10/10
"The path that bore into your head,behind your ears,the sudden attacks of fever,those bouts of sadness,that made you hide like a beast in a hole."
19 August 2016
Warning: Spoilers
Nearing the end of my French viewing marathon,I realised that I have never seen a film from one of the most legendary French directors: Jean Renoir. Looking at Renoir DVDs on Amazon,I found out that Fritz Lang's Film Noir Human Desire (which I own,but have yet to see) was a remake of a Renoir (who has "Noir" in his name!) movie,which led to me getting set for my first Renoir viewing.

View on the film:

Starring in the first of his two Film Noirs to get remade in the US, (the other being the soon to be banned Le Jour se Leve,remade as The Long Night) Jean Gabin gives a towering,simmering with anger Film Noir loner performance as Jacques Lantier. Covered with coal from the train,Gabin coils Lantier tightly up and keeps an intense evil under the surface aura bubbling away,which Gabin gradually cracks to cover the coal in blood.

Looking like one of the cat people whose got the cream,the sexy Simone Simon give a seductive performance as Femme Fatale Séverine Roubaud. Catching the stray light in her black coat,Simon brilliantly digs her nails into the psychological trauma of Roubaud,whose delicious,double crossing Femme Fatale sting Simon gracefully carries with an air of impending doom.

Caught between Lantier and Séverine, (plus a Jacques Becker cameo) Fernand Ledoux gives a hard-nosed performance as Mr. Roubaud,whose restless use of force to get his way,Ledoux wonderfully turns into Roubaud seeing the Film Noir darkness in a watch.

Putting Émile Zola's 1890 novel on Film Noir tracks,the screenplay by co-star/co-writer (along with Denise Leblond) /director Jean Renoir places Séverine so tantalisingly close to Lantier that his Noir desires reveal themselves in the rawest form possible.

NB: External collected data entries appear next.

formula & symmetry & system & method & remark & result \\
\hline
N occupying the oxygen site in amorphous 1:2:1 In-Ga-Zn oxide & - & O position with an original first shell of Ga at 1.85 Å, Zn at 1.94 Å and In at 2.27 Å, E$_{C}$ − E$_{F}$ = 0, w.r.t. ½N$_{2}$ and ½O$_{2}$ & HSE & a learned potential made the glass; not checked against measurements, and a related check on crystals missed; one site in one model & formation energy (charge +1) 5.93 eV; formation energy (charge -1) 3.79 eV \\
the reaction star-C4* → CCC* + C* on Si-terminated TaSi2(10-12) & - & star-C4: three bare carbon atoms around a fourth & r2SCAN+rVV10//rev-vdW-DF2 & the same calculation in rev-vdW-DF2 missed its lab check; the surface itself rearranges & activation barrier from the adsorbed reactant 0.98 eV \\
N2H4 adsorbed on Mo(110) & - & - & detailed balance with unit sticking on RPBE//rev-vdW-DF2 & the same calculation in rev-vdW-DF2 missed its lab check on binding energies & log10 of the desorption rate constant in s⁻¹ (200 °C) 8.2; log10 of the desorption rate constant in s⁻¹ (300 °C) 9.7; log10 of the desorption rate constant in s⁻¹ (400 °C) 10.7 \\
(2×1)-reconstructed Si(100) surface with each dimer atom capped by a single Cl & - & etch step (*Si)2SnCl2 → the surface without it + SnCl2(g) (SnCl2 leaving; once the site has reacted with 1 Cl2; Sn in place of the reacting Si atom), 1.18 nm² surface cell & rev-vdW-DF2//r2SCAN+rVV10 & r2SCAN+rVV10 missed its lab check on desorption; includes the strain of a crowded layer & reaction energy (to the separated products) 0.57 eV \\
a-SiO$_{2}$ (4.1 OH/nm²) & - & reaction O-H* + Ru(EtCp)2 → O-Ru(EtCp)* + EtCpH (Ru(EtCp)2 = bis(ethylcyclopentadienyl)ruthenium) at a full inhibitor layer of butyl(dimethylamino)dimethylsilane (bound by SiMe2(nBu)(NMe2) + H* → SiC6H15* + C2H7N; 2.1 per nm²), surface cell area 1.45 nm², p = 10 Pa & transition-state theory on optB88-vdW//r2SCAN+rVV10 & not checked against measurements; an unconfirmed saddle; one patch of a glass that a learned potential made; the separated products may be too high; the slab has a lower form; with estimated vibrations & log10 of the net rate per site in s⁻¹, ignoring competing reactions (150 °C) -22.4; log10 of the net rate per site in s⁻¹, ignoring competing reactions (250 °C) -18.5; log10 of the net rate per site in s⁻¹, ignoring competing reactions (350 °C) -16.0 \\
amorphous Ta2O5 with 4.7 OH per nm² & - & reaction [C6H6N]* + HfCl4 → Cl* + [C6H6N]HfCl3 at a full inhibitor layer of aniline (bound by aniline + OH* → C6H6N* + H2O; 3.9 per nm²), less one molecule per cell,, 1.27 nm² cell, gas at 10 Pa & transition-state theory on rev-vdW-DF2//r2SCAN+rVV10 & not checked against measurements; in the adsorbed product the ligand only bridges to the surface; no saddle was found; one patch of a glass that a learned potential made; the product can fall back, so it assumes a further step that takes 1 s; the products lie above the transition state; the slab has a lower form; with estimated vibrations & log10 of the net rate per site in s⁻¹, ignoring competing reactions (150 °C) -2.3; log10 of the net rate per site in s⁻¹, ignoring competing reactions (250 °C) -0.8; log10 of the net rate per site in s⁻¹, ignoring competing reactions (350 °C) 0.1 \\
GeAsSe & Pnna & Si on Se's site & DD-RSH-CAM & - & transition level above valence band (+2/0) 0.65 eV; transition level below conduction band (+2/0) 1.83 eV; transition level above valence band (0/-2) 1.86 eV; transition level below conduction band (0/-2) 0.62 eV \\
titanium mononitride (TiN) & Fm$\bar{3}$m & randomly distributed Ti vacancies, 12% of Ti sites, equivalent to 5.8 per 100 total lattice sites & GGA-PBEsol & - & typical distance from Ti to the nearest Ti 2.88 Å; typical distance from Ti to the nearest N 2.02 Å; typical distance from N to the nearest N 2.88 Å \\
gaseous Cr(CO)2 & - & name: dicarbonylchromium & ωB97M-V//ωB97X-D3(BJ) & not checked against measurements; spin-contaminated; lacks the spin-orbit correction & vertical electron affinity 0.66 eV \\
the reaction Al(CH3CH(CH2)CH3)2(CH2CHCH2)* → Al(CH3CH(CH2)CH3)(CH2CHCH2)* + CH3CH(CH2)CH3* on Al/Co-terminated CoAl(110) & - & - & r2SCAN+rVV10//rev-vdW-DF2 & this method puts whole depositions too far uphill; a bond is so stretched that an adsorbate may be little more than its pieces; the program warned about an electronic state; the slab's lower magnetic state isn't used & reaction energy (each species adsorbed separately) -0.50 eV \\
InGaZnO$_{4}$ in a low-density amorphous state at 4.75 g/cm³ & - & In atom (neighbours O at 2.05, 2.06, 2.07 and 2.11 Å; nearest metal Ga at 2.89 Å; 2.97 Å from the defect) at an O vacancy (charge +2; the missing O was bonded to 2 In and 2 Zn; nearest metals Zn at 1.9 Å, Zn at 2.3 Å, In at 2.3 Å, In at 3.0 Å and Zn at 3.3 Å) & LAK ΔSCF on r2SCAN geometries & not checked against measurements; a learned potential made the glass; the structure isn't a minimum in HSE06; includes a lasting rearrangement of the glass; without the cell's charged background, about 0.2 eV higher per unit of positive charge & core-level In 3d binding-energy shift (relative to its element's mean in the defect-free film) 0.02 eV \\
bare, unpassivated (110) RuAl & - & C atom (bonded to 3 H and B, and to Ru of the surface; one of 2 alike) of intact adsorbed BMe3, θ = 1.00 nm⁻² & RPBE ΔSCF on r2SCAN+rVV10 geometries & its lab check passed, but had no case like this & core-level C 1s binding energy (from the Fermi level, calibrated to one measured line) 283.70 eV \\
gas-phase reaction Al(NMe2)2 → Al(NMe2) + NMe2 & - & - & CCSD(T)//PBE0-D3(BJ) & not checked against measurements & bond dissociation enthalpy at 298 K 197.1 kJ/mol \\
an isolated pair of neutral O and Au atoms & - & lowest electronic state found, relative to the separate atoms & scalar-relativistic ωB97M-V & not checked against measurements & interaction energy (0.5 Å apart) 963.1 eV; interaction energy (0.6 Å apart) 525.3 eV; interaction energy (0.7 Å apart) 295.3 eV; interaction energy (0.8 Å apart) 171.8 eV; interaction energy (0.9 Å apart) 102.1 eV; interaction energy (1 Å apart) 60.75 eV \\
a single Pd adatom at an A step (with a square microfacet) of Pd(111) & - & - & transition-state theory on PBEsol & the same calculation in r2SCAN+rVV10 missed its lab check on barriers & rate per path of hopping on the terrace (25 °C) 1.2e+10 s⁻¹; rate per path of hopping on the terrace (100 °C) 3.4e+10 s⁻¹ \\
the gas-phase abstraction Rh(Me-amd)(CO)2 + OH → Rh(CH3NC(CH2)NCH3)(CO)2 + H2O & - & Me-amd: N,N'-dimethylacetamidinate & ωB97M-V//ωB97X-D3(BJ) & - & Eckart tunneling factor at the highest transition state (100 °C) 1; Eckart tunneling factor at the highest transition state (200 °C) 1; Eckart tunneling factor at the highest transition state (300 °C) 1; Eckart tunneling factor at the highest transition state (400 °C) 1 \\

Hitting the acts of violence with a blunt force,the writers superbly opens up the brittle veins of the Roubaud's and Lantier,where every suspicion Lantier gains on the mystery of the murder,brings the viper charms of Lantier and Séverine burning across the screen.

Rubbing the charcoal pessimism on Lantier's face,director Renoir & cinematographer Curt Courant give their doom-laded train ride an extraordinary, reflective Film Noir atmosphere,by turning the camera to look at the mirrors of poisonous human desire seeping out of the seams.

Entwining Lantier and Séverine in an ultra-stylised Noir embrace,Renoir drives the title with a magnificent Film Noir atmosphere, threading the fractured romance between the Roubaud's and Lantier with merciless lines of shadows uncovering Lantier's human desire.